From an energy perspective, a real-time connection between occupancy sensors at the floor or suite level, HVAC systems, and the grid is a must-have for building operators to make better, more efficient energy decisions. In terms of the energy loop, the grid itself has a solid understanding of what’s happening from it to the substation level but does not have that same intelligence about what’s happening from the substation to the building. AI is bridging this gap, helping to bring new control to two formerly uncontrollable factors, the price and cleanliness of energy. 
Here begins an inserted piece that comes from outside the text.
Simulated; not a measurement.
{"formula": "IrPdCuSn", "space_group": "F-43m", "property": "Mössbauer parameters", "of": {"nucleus": "119Sn"}, "method": {"name": "r²SCAN", "program": "dft", "known_error": "In our tests its isomer shifts missed 27 measured ones by 0.12 mm/s on average, and its splittings were typically a quarter off, and too large for tin(II)."}, "notes": ["The parameters are for atoms at rest. Velocities are for the γ ray of 23.87 keV.", "The isomer shift is against CaSnO₃ or SnO₂, from the density at the nucleus by a straight line that is fitted to the measured shifts of 27 sites. How well it ranks similar crystals hasn't been tested.", "The values leave out spin–orbit coupling."], "values": {"sites": {"Sn": {"isomer_shift_mm_per_s": 1.21, "quadrupole_splitting_mm_per_s": 0}}}, "structure": {"cell": {"a": 6.231}, "sites": [["Ir", "4a", 0, 0, 0], ["Pd", "4b", 0.5, 0.5, 0.5], ["Cu", "4c", 0.25, 0.25, 0.25], ["Sn", "4d", 0.75, 0.75, 0.75]], "relaxed_in": "r²SCAN", "starting_structure": "a calculated one from the Alexandria database"}, "ground_state": {"method": "r²SCAN", "program": "dft", "energy_above_hull_meV_per_atom": 64, "magnetic_order": "none"}, "notes_on_the_results": {"notes": ["By Löwdin's projections, Sn's valence shell holds 1.33 s and 2.86 p electrons. These counts move charge from anions to cations, so they compare only between sites with like neighbours, and to about 0.03 electron. In a few test crystals an s electron was worth about +3.6 mm/s of shift, and a p electron −0.4."]}, "run_times": {"this_property": ["r²SCAN single point with electric field gradients, 2 runs (4 atoms): 20 s (19×19×19 k-mesh) and 39 s (25×25×25 k-mesh) on 4 vCPUs (AMD EPYC).", "r²SCAN single point (4 atoms, 15×15×15 k-mesh): 22 s on 4 vCPUs (Intel Xeon).", "Together these used 5.4 vCPU-minutes."]}}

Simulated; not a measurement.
{"formula": "WO3", "space_group": "Im-3", "property": "orbital make-up of the electronic states", "method": {"name": "r²SCAN, with Löwdin's projections of the states", "program": "our DFT code", "known_error": "In our tests on 61 crystals, our DFT code and VASP agreed within 0.05 eV on a centre and 1 point on a share nine times in ten, but another choice of orbitals often changes a share by 10 to 60% of itself, and typically moves a centre by 0.1 eV, or by 0.3 for an early metal's d and 0.7 for a metal's p."}, "notes": ["Our DFT code projects the states on free atoms' orbitals, made orthogonal by Löwdin's method, and our own script averages over energy, so counts and shares are approximate.", "A shell's centre is the mean energy of the middle 80% of its filled states, over all its element's atoms, and its marks are the means around their 10% and 90% points. Its count includes its share of the bonds, so a formally empty shell has one too.", "What a shell has below the lowest energy that is counted, as in the 2s bands of N, O and F, is left out, so its count can be short.", "Energies are from the valence-band top, and states are counted down to −12 eV. A shell may have gaps between its marks, so its centre is a mean and needn't be a level. Weight in a distant band can pull a mark far out, and the centre too.", "The shares of the highest filled and the lowest empty state are means over any states that are degenerate with them. Those within 0.3 eV can differ, since a flatter band nearby can outweigh that state.", "The rest of the states lies in shells that aren't named, such as most elements' outer s, or in no orbital, as between the atoms. Most metals' empty p shells aren't projected on, so their neighbours' counts and shares take in part of that weight.", "These states are calculated without spin–orbit coupling, which would split W 5d.", "The remaining notes are on the crystal's structure and ground state.", "The gap in r²SCAN is typically 20 to 30% too narrow, by our tests.", "With spin–orbit coupling a gap in r²SCAN is usually too narrow, so it needn't be nearer the real one than the gap without."], "caution": "The crystal's structure or ground state is in some doubt; see the notes after the results.", "values": {"filled_shells": {"W 5d": {"electrons_per_atom": 3.0, "centre_eV": -4.4, "lower_mark_eV": -6.7, "upper_mark_eV": -2.4}, "O 2p": {"electrons_per_atom": 4.8, "centre_eV": -2.62, "lower_mark_eV": -5.7, "upper_mark_eV": -0.5}}, "shares_within_0.3_eV_of_the_valence_band_top_percent": {"O 2p": 99, "the rest": 1}, "shares_within_0.3_eV_of_the_conduction_band_bottom_percent": {"W 5d": 94, "O 2p": 6}, "shares_of_the_highest_filled_state_percent": {"O 2p": 99, "the rest": 1}, "shares_of_the_lowest_empty_state_percent": {"W 5d": 100}}, "structure": {"cell": {"a": 7.476}, "sites": [["W", "8c", 0.25, 0.25, 0.25], ["O", "24g", 0, 0.2159, 0.2802]], "relaxed_in": "r²SCAN", "starting_structure": "a calculated one from the Materials Project"}, "ground_state": {"method": "r²SCAN", "program": "our DFT code", "energy_above_hull_meV_per_atom": 41, "magnetic_order": "none"}, "notes_on_the_results": {"notes": ["The remaining notes are on the crystal's structure and ground state.", "The crystal lies 41 meV per atom above another structure of this formula, a measured one (COD 2106293) in space group P-1."]}, "run_times": {"this_property": ["Our DFT code, r²SCAN single point with density of states (16 atoms, 5×5×5 k-mesh, 11×11×11 k-mesh for the density of states): 9 s on 16 vCPUs (AMD EPYC)."]}}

Let’s go back to that parking lot analogy. The grid is designed in a similar way, accommodating the highest demand for energy on the hottest and coldest days, or even parts of the day. Sometimes, there just aren’t any more spots available. That’s what happens when the grid is overtaxed and can’t handle all the calls for energy it’s getting. At these peaks, power is often pulled from the dirtiest sources and is at its most expensive price. 
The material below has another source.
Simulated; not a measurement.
{"formula": "HgIn2Te4", "space_group": "I-4", "property": "the gap in a hybrid made for molecules, with unscreened exchange at long range", "method": {"name": "a long-range corrected hybrid, starting from the crystal as relaxed in r²SCAN+rVV10", "program": "dft", "settings": {"hybrid": "CAM-B3LYP"}, "run_in": "CAM-B3LYP", "as_run": ["The DFT code calculated the crystal as relaxed in r²SCAN+rVV10, with no atom moved, in CAM-B3LYP, which has 19% exact exchange at short range and 65% at long range, with parameters fitted to molecules."], "in_general": "CAM-B3LYP (Yanai et al., 2004) and LC-ωPBE (Vydrov and Scuseria, 2006) lack a crystal's screening. Spin–orbit coupling and zero-point motion are left out. Allowing for those, in our tests CAM-B3LYP's gaps were 1 to 3 eV too wide in semiconductors and main-group oxides, and LC-ωPBE's 4 to 5, reaching 5 and 7 with partly filled d shells. CAM-B3LYP was within about 1 eV in alkali halides and alkaline-earth fluorides. The DFT code gives the levels and the moments. Our own scripts find the band edges, taking levels between the k-mesh's points from a like hybrid of shorter range.", "caveats": ["Spin–orbit coupling, which is left out, may narrow this gap. In our tests on 257 tellurides, pooled over methods from PBE and r²SCAN to hybrids and G₀W₀, it took 0.2 eV off the gap in the median, and up to 0.6.", "Two orderings of Hg and In have been reported. This is the one in I-4, and the one in I-42m is calculated apart."]}, "notes": ["The DFT code calculated the crystal as relaxed in r²SCAN+rVV10, with no atom moved, in CAM-B3LYP, which has 19% exact exchange at short range and 65% at long range, with parameters fitted to molecules."], "structure": {"cell": {"a": 6.284, "c": 12.457}, "sites": [["Hg", "2a", 0, 0, 0], ["In", "2b", 0, 0, 0.5], ["In", "2c", 0, 0.5, 0.25], ["Te", "8g", 0.2221, 0.2732, 0.6383]], "relaxed_in": "r²SCAN+rVV10", "starting_structure": "a measured one from the Crystallography Open Database"}, "values": {"band_gap_by_CAM-B3LYP_in_eV": 3.51}, "notes_on_the_results": {"notes": ["Band gap (CAM-B3LYP): 3.51 eV, direct, at Γ. Spin–orbit coupling, which is left out, may narrow this gap. In our tests on 257 tellurides, pooled over methods from PBE and r²SCAN to hybrids and G₀W₀, it took 0.2 eV off the gap in the median, and up to 0.6. r²SCAN+rVV10's own gap is 0.96 eV, and direct."]}, "run_times": {"this_calculation": ["CAM-B3LYP single point (7 atoms, 75 k-points): 38 s on 16 vCPUs (AMD EPYC).", "The DFT code, double-range-separated hybrid single point with band energies (7 atoms, 75 k-points, bands at 2 k-points): 83 s on 16 vCPUs (AMD EPYC).", "Together these used 32 vCPU-minutes."]}}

Powering buildings based on actual occupancy can lower these peaks. If occupancy is only at 50 percent on a hot summer Friday and the building knows which floors are nearly or completely empty, the building can automatically control heating and cooling needs accordingly. 

For buildings with onsite renewables and energy storage, knowing when the grid is entering these peak power periods allows the buildings to turn to their own energy when it’s most impactful to lower both costs and emissions. 

Emissions that can’t be avoided and surplus renewable energy credits may also find new life in a carbon trading marketplace. Japan is one of a handful of countries testing a public Carbon Credit Market (CCM), which would allow companies operating in the country to buy and sell carbon credits from non-fossil fuel energy production as a part of their larger decarbonization strategies in addition to credits generated from publicly funded projects

This public CCM is in addition to the private sector carbon markets that already exist in Japan. 

Carbon pricing, which is already common in Europe and Asia, will be set and adjusted through an algorithm based on good old economics, supply and demand. 

John Gilbert, Executive Chairman of Prescriptive Data and creator of AI-powered smart building platform Nantum OS, is quick to point out the potential of these markets. “Carbon isn’t priced in the U.S., but countries like Japan are exploring real trading mechanisms so carbon can be traded within and between portfolios. That would allow real estate companies to trade high intensity with lower intensity carbon to create better average emissions across the board.”

Japan’s public CCM is in beta mode today, one of the many levers that the country is using to reduce carbon emissions by 46 percent in 2030. 

While carbon marketplaces may be futuristic, less “exciting” AI doesn’t mean less effective. A building’s equipment, particularly its HVAC and water systems, can make or break energy budgets and decarbonization strategies. According to the U.S. Department of Energy, the use of the most efficient wall, window, and HVAC equipment available today could reduce commercial cooling needs by 78 percent. 

Preventive maintenance, such as the regular replacement of key parts like air filters, and equipment life cycles, presents timely ways to improve the building’s resilience and energy efficiencies without ballooning capital budgets. 

Laurie Kerr, Climate Advisor at the U.S. Green Buildings Council, explains, “Looking at the end of equipment life is the most cost-effective time to improve the building’s system because you’re just paying for the incremental increase of the new equipment. If the design team can understand the financial cycles of the building to determine when money is going to be available and match that to existing equipment life cycles, plans for decarbonization become more sustainable.”

Pairing this financial modeling with system performance data, equipment history, and energy utilization paves the way for quick wins. And Kerr is quick to point out that any win is a win when it comes to lowering energy consumption and emissions. She shared an important reminder, “Let’s not forget that operational savings from tuning and running the building properly are important in the context of these larger goals. So many aspects of retrofitting are extremely expensive but don’t overlook the inexpensive ones. Carbon is carbon, and it doesn’t care if you paid a lot or a little to reduce it.”